Binary logs are essentially a recovery mechanism for Real-Time index data and also of attributes updates of plain indexes that would otherwise only be stored in RAM until flush. With binary logs enabled, searchd writes every given transaction to the binlog file, and uses that for recovery after an unclean shutdown. On clean shutdown, RAM chunks are saved to disk, and then all the binlog files are unlinked.

Disabling binary logging

Binary logging is enabled by default. The default location for binlog.* files in Linux is /var/lib/manticore/data/. In RT mode the binary logs are saved in the data_dir folder, unless specifed differently.

searchd {
...
    binlog_path = # disable logging
...

Disabling binary logging improves performance for Real-Time indexes, but puts their data at risk.

searchd {
...
    binlog_path = /var/data
...

Operations

When logging is enabled, every transaction committed into RT index gets written into a log file. Logs are then automatically replayed on startup after an unclean shutdown, recovering the logged changes.

Log size

During normal operation, a new binlog file will be opened every time when binlog_max_log_size limit is reached. Older, already closed binlog files are kept until all of the transactions stored in them (from all indexes) are flushed as a disk chunk. Setting the limit to 0 pretty much prevents binlog from being unlinked at all while searchd is running; however, it will still be unlinked on clean shutdown. By default, there is no limit of the log file size.

binlog_max_log_size = 16M

Binary flushing strategies

There are 3 different binlog flushing strategies, controlled by directive binlog_flush:

searchd {
...
    binlog_flush = 1 # ultimate safety, low speed
...
}

Recovery

On recovery after an unclean shutdown, binlogs are replayed and all logged transactions since the last good on-disk state are restored. Transactions are checksummed so in case of binlog file corruption garbage data will not be replayed; such a broken transaction will be detected and will stop replay. Transactions also start with a magic marker and timestamped, so in case of binlog damage in the middle of the file, it is technically possible to skip broken transactions and keep replaying from the next good one, and/or it is possible to replay transactions until a given timestamp (point-in-time recovery), but none of that is implemented yet.

Flushing RT RAM chunks

Intensive updating of a small RT index that fully fits into a RAM chunk will lead to an ever-growing binlog that can never be unlinked until clean shutdown.
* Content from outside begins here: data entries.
First-principles data

compound	system	method	remark	computed mean energy of the lowest majority-spin impurity band in the gap (above the valence band edge) [eV]	computed bottom of the lowest majority-spin impurity band in the gap (above the valence band edge) [eV]	computed top of the lowest majority-spin impurity band in the gap (above the valence band edge) [eV]	filling of the lowest majority-spin impurity band in the gap [%]	share on Ga of the lowest majority-spin impurity band in the gap [%]	share on Ga's neighbors of the lowest majority-spin impurity band in the gap [%]
4H-SiC:Ga (P63mc, [Ga] = 3.0×10²¹ cm⁻³, 6.25% of C sites)	charge-neutral periodic doping, hexagonal site bonded to 4 silicon atoms, cell fixed to the undoped r2SCAN lattice, dopant site symmetry 3m, no spin-orbit interaction	r2SCAN	not checked against measurements; another form is close in energy, and other methods may prefer it; the valence band edge is ill-defined	0.87	0.45	2.31	97	33	27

First-principles data

BiLiS in P2_1/m | r2SCAN+rVV10 | cell volume per atom: 24.2 A^3/atom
Simulation summary

low-density amorphous structure of InGaZnO4 at 5.53 grams per cubic centimetre, Ga atom (bonded to 4 O; 3.58 Å from the defect) at interstitial H (charge -1; as H on metal; nearest metals Zn at 1.7 Å, In at 1.9 Å, Zn at 2.9 Å, In at 2.9 Å and In at 3.4 Å) by r2SCAN meta-GGA (remark: not checked against measurements; a learned potential made the glass; usually not the lowest form at this charge; without the cell's charged background, about 0.2 eV higher per unit of positive charge; with the core hole its sign may differ) => initial-state Ga 1s binding-energy shift (relative to its element's mean in the defect-free film) 0.23 eV, initial-state Ga 1s binding-energy shift (relative to the same atom without the defect) 0.02 eV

Simulation summary

- beta-lithium orthovanadate, calculated at 300 K: r²SCAN median free path ℓ of the phonons that carry heat 45 nm, median phonon group velocity (heat-carrying modes) 3.5 km s⁻¹, κ-weighted median phonon relaxation time 12 ps
- Ba₃Sr₃As₄P₂ in No. 189, calculated at 600 K: r2SCAN+rVV10 median free path ℓ of the phonons that carry heat 13 nm, median phonon group velocity (heat-carrying modes) 2.1 km s⁻¹, κ-weighted median phonon relaxation time 5.1 ps
- AgAsSeO₆ in No. 149, calculated at 600 K: r²SCAN median free path ℓ of the phonons that carry heat 3.6 nm, median phonon group velocity (heat-carrying modes) 2.9 km s⁻¹, κ-weighted median phonon relaxation time 1.1 ps
- RbY3F10 in Fm-3m, at 600 K: r²SCAN median free path ℓ of the phonons that carry heat 18 nm, median phonon group velocity (heat-carrying modes) 2.7 km s⁻¹, κ-weighted median phonon relaxation time 4.6 ps
- PbFCl-type lanthanum fluorosulfide, calculated at 600 K: r²SCAN median free path ℓ of the phonons that carry heat 9.2 nm, median phonon group velocity (heat-carrying modes) 2.6 km s⁻¹, κ-weighted median phonon relaxation time 3.1 ps
- alpha-titanium, calculated at 600 K: r²SCAN median free path ℓ of the phonons that carry heat 5.6 nm, median phonon group velocity (heat-carrying modes) 3.2 km s⁻¹, κ-weighted median phonon relaxation time 1.6 ps
- In₂SnSiP₄ in No. 42, calculated at 300 K: r²SCAN median free path ℓ of the phonons that carry heat 130 nm, median phonon group velocity (heat-carrying modes) 2.4 km s⁻¹, κ-weighted median phonon relaxation time 56 ps
- nickel stannate in No. 161, calculated at 300 K: r2SCAN+U median free path ℓ of the phonons that carry heat 130 nm, median phonon group velocity (heat-carrying modes) 3.4 km s⁻¹, κ-weighted median phonon relaxation time 29 ps
- GeSb₂Se₄ in No. 160, calculated at 300 K: r2SCAN+rVV10 median free path ℓ of the phonons that carry heat 6.6 nm, median phonon group velocity (heat-carrying modes) 1.6 km s⁻¹, κ-weighted median phonon relaxation time 4.6 ps
- CuNbO₃F in No. 2, calculated at 600 K: r²SCAN median free path ℓ of the phonons that carry heat 11 nm, median phonon group velocity (heat-carrying modes) 3.0 km s⁻¹, κ-weighted median phonon relaxation time 3.4 ps
- K2CuNbSe4 in Fddd, at 300 K: r2SCAN+rVV10 median free path ℓ of the phonons that carry heat 7.3 nm, median phonon group velocity (heat-carrying modes) 1.6 km s⁻¹, κ-weighted median phonon relaxation time 3.5 ps
- Rb3Ag3P2 in R-3m, at 300 K: r2SCAN+rVV10 median free path ℓ of the phonons that carry heat 11 nm, median phonon group velocity (heat-carrying modes) 1.7 km s⁻¹, κ-weighted median phonon relaxation time 6.0 ps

We ran PBEsol on orthorhombic perovskite KNbO3 ((100) plane strained biaxially by -1.5%) and found that its calculated minimum vertical band gap is 2.454 eV.

When SnSi2GeO8 (space group P-1) is calculated with LDA, the calculated minimum vertical band gap is 2.534 eV.

Experimentally, GeO2 (rutile, P42/mnm) has a band gap of 4.68 eV (10 K, optical absorption). We ran HSE03 on GeO2 (space group P6422) and found that its calculated minimum vertical band gap is 5.081 eV.

In experiments on unstrained Sr2SnO4 (Cmce), the optical gap is 4.6 eV (roughly, at an unstated temperature, by optical absorption). We ran HSE06@PBE on Ruddlesden-Popper Sr2SnO4 (space group I4/mmm, #139) ((001) plane strained biaxially by +1.5%) and found that its calculated minimum vertical band gap is 4.385 eV.

When Ge2Al2O5 (space group P-3m1, #164) (lattice fixed to that of Ge2Ga2O5) is calculated with HSE06, the calculated minimum vertical band gap is 1.624 eV.

When Mg2SSe (space group P-4m2) (+2% biaxial strain in the (001) plane) is calculated with GW (G₀W₀@LDA), the calculated minimum vertical band gap is 4.097 eV.

We ran HSE06@PBE on InAl2N3 (space group Cc, #9) and found that its calculated minimum vertical band gap is 3.223 eV.

When ordered AlP0.5As0.25Sb0.25 (space group Cm, #8) is calculated with PBE0@PBE, the calculated minimum vertical band gap is 2.187 eV.

Experimentally, InP (F-43m) has a band gap of 1.3 eV (sphalerite). When cubic InP (space group F-43m, #216) is calculated with revPBE, the calculated minimum vertical band gap is 0.541 eV.

We ran HSE06 on ordered Zr0.25Ti0.75O2 (space group P1, #1) and found that its calculated minimum vertical band gap is 4.182 eV.

Measurements on TiO2 (anatase, I41/amd) find a smallest direct gap of 3.5 eV. We ran PBEsol on TiO2 (space group Pnma, #62) and found that its calculated minimum vertical band gap is 3.251 eV.

As measured, unstrained BaZrO3 (cubic perovskite, Pm-3m) has a smallest direct gap of 4.86 eV (UV-visible transmittance). When cubic BaZrO3 (space group Pm-3m, #221) (lattice fixed to that of SrZrO3) is calculated with PBEsol, the calculated minimum vertical band gap is 3.356 eV.

We ran PBE on Ge2STe (space group Pm) (+1% biaxial strain in the (001) plane) (remark: doubtful: the gap is so narrow that the bands may be crossed or inverted) and found that its calculated minimum vertical band gap is 0.133 eV.

When CsAuTe (space group Pmma) (-1.2% biaxial strain in the (001) plane) is calculated with PBEsol, the calculated minimum vertical band gap is 1.054 eV.

When SrHF (space group F-43m, #216) ((001) plane strained biaxially by +1.5%) is calculated with HSE06@PBE, the calculated minimum vertical band gap is 5.917 eV.

We ran HSE06 on SrZnSn2O6 (space group R3, #146) (lattice fixed to that of ZnCdSn2O6) and found that its calculated minimum vertical band gap is 3.710 eV.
DFT results

| crystal | symmetry | system | method | result |
|---|---|---|---|---|
| Zr7AgGa2 | P4/mmm | (115) surface | DFT-r2SCAN | γ_surf 1.72 J/m² |
| SrAl2ThO6 (strontium aluminum thorium oxide) | R32, no. 155 | (01-15) facet | DFT-r2SCAN | γ_surf 1.36 J/m² |
| Li2SbAsO4F4 | P-1, no. 2 | - | r2SCAN+rVV10 | mass per unit volume 4.84 g/cm³; E_hull (compound itself excluded from the hull) 8 meV/atom; cohesive energy E_c 4.24 eV per atom |
| BeHgSi2As4 | I-4, no. 82 | - | r2SCAN+rVV10 | calculated energy gap 1.31 eV |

We ran HSE on YScAl2N4 [P4/mmm] and found that its formation energy is -1.25 eV/atom. When Ca2Rh3In [R-3m] is calculated with GGA-PBEsol, the formation energy is -0.45 eV/atom.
First-principles data

| compound | space group | case | functional | remark | result |
|---|---|---|---|---|---|
| BiTeO4 | C2, No. 5 | Sn_Bi (site 3 of 3), 1 out of 4 | GGA-PBEsol | - | lattice constant a 12.62 Å; lattice constant b 5.609 Å; lattice constant c 10.58 Å; mean distance from the doped site to its 5 nearest neighbours 2.090 Å; change in volume per atom 0.948 % |
| VCrMnGe | F-43m, No. 216 | - | MACE-MPA-0 (machine-learned potential) | without LO-TO splitting | highest zone-center phonon frequency 252 cm⁻¹ |
| Sc2Rh5CuB2 | P4/mbm, No. 127 | Fe_Cu, 1 out of 4 | r2SCAN+rVV10 | - | density of states within about 0.4 eV of the Fermi level 0.429 states/eV per atom; spin polarisation near the Fermi level 0.33 %; net spin moment of the cell 4.527 μB; largest spin moment on one atom 3.411 μB |
| Zr6AlTe2 | P31m, No. 157 | Br_Te, 1 out of 6 | r2SCAN+SOC | - | substitution energy 1.7 eV |
| CsKNa2Te2 | P-3m1 | (10-10) surface, 13.9 Å film | AM05 | - | ionization potential 3.7 eV |
| Ba3Pd2Cu2(010) surface | C2/m, No. 12 | 10.9 Å thick | vdW-DF2 | - | work function 3.0 eV |
| Ag5Al | P4/mmm, No. 123 | neutral Vac_Ag (site 2 of 3), silver-rich, 24 atoms/cell | mBEEF | doubtful: it includes the strain energy of another functional's geometry | formation energy 0.8 eV |
| MnCo2Ni5 | Fmm2, No. 42 | - | r²SCAN | - | volume 11 Å³ per atom |
| Al2Te2ClI | Cm, No. 8 | neutral Vac_Cl, 36-atom supercell | MS0 | - | net spin moment of the cell 0.999 μB; largest spin moment on one atom 0.187 μB |
| Sc5HfZn6 | - | slab model of the (010) surface, film thickness ~14 Å, {110}-oriented with respect to the parent cubic axes, Zr in place of the outermost Sc | GGA-PBEsol | - | work function 4.1 eV |
| TaSi6C7 | R3m, No. 160 | - | mBEEF | doubtful: the average over energy may be far from the value at the Fermi level itself, and can even change the other way | density of states within about 0.4 eV of the Fermi level 0.139 states/eV per atom |
| MgV2Cl6 | C2/m, No. 12 | freestanding sheet, thickness of 2 layers | LDA | not the ground state | mean electron effective mass 1.72 electron masses |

Formula	Space group	Case	Functional	Remark	γ_surf [J m⁻²]
Ir3InAl2	P4/mmm	(110) surface, 4.2 Å film	MS1	doubtful: it includes the strain energy of another functional's geometry	2.3
Sc2GeTe4	P-1	(001) surface, 12.8 Å film	DFT (PBEsol)	-	0.9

Binlogs are essentially append-only deltas against the last known good saved state on disk, and unless RAM chunk gets saved, they can not be unlinked. An ever-growing binlog is not very good for disk use and crash recovery time. To avoid this, you can configure searchd to perform a periodic RAM chunk flush to fix that problem using rt_flush_perioddirective. With periodic flushes enabled, searchd will keep a separate thread, checking whether RT indexes RAM chunks need to be written back to disk. Once that happens, the respective binlogs can be (and are) safely unlinked.

searchd {
...
    rt_flush_period = 3600 # 1 hour
...
}

Note that rt_flush_period only controls the frequency at which the checks happen. There are no guarantees that the particular RAM chunk will get saved. For instance, it does not make sense to regularly re-save a huge RAM chunk that only gets a few rows worth of updates. The search server determine whether to actually perform the flush with a few heuristics.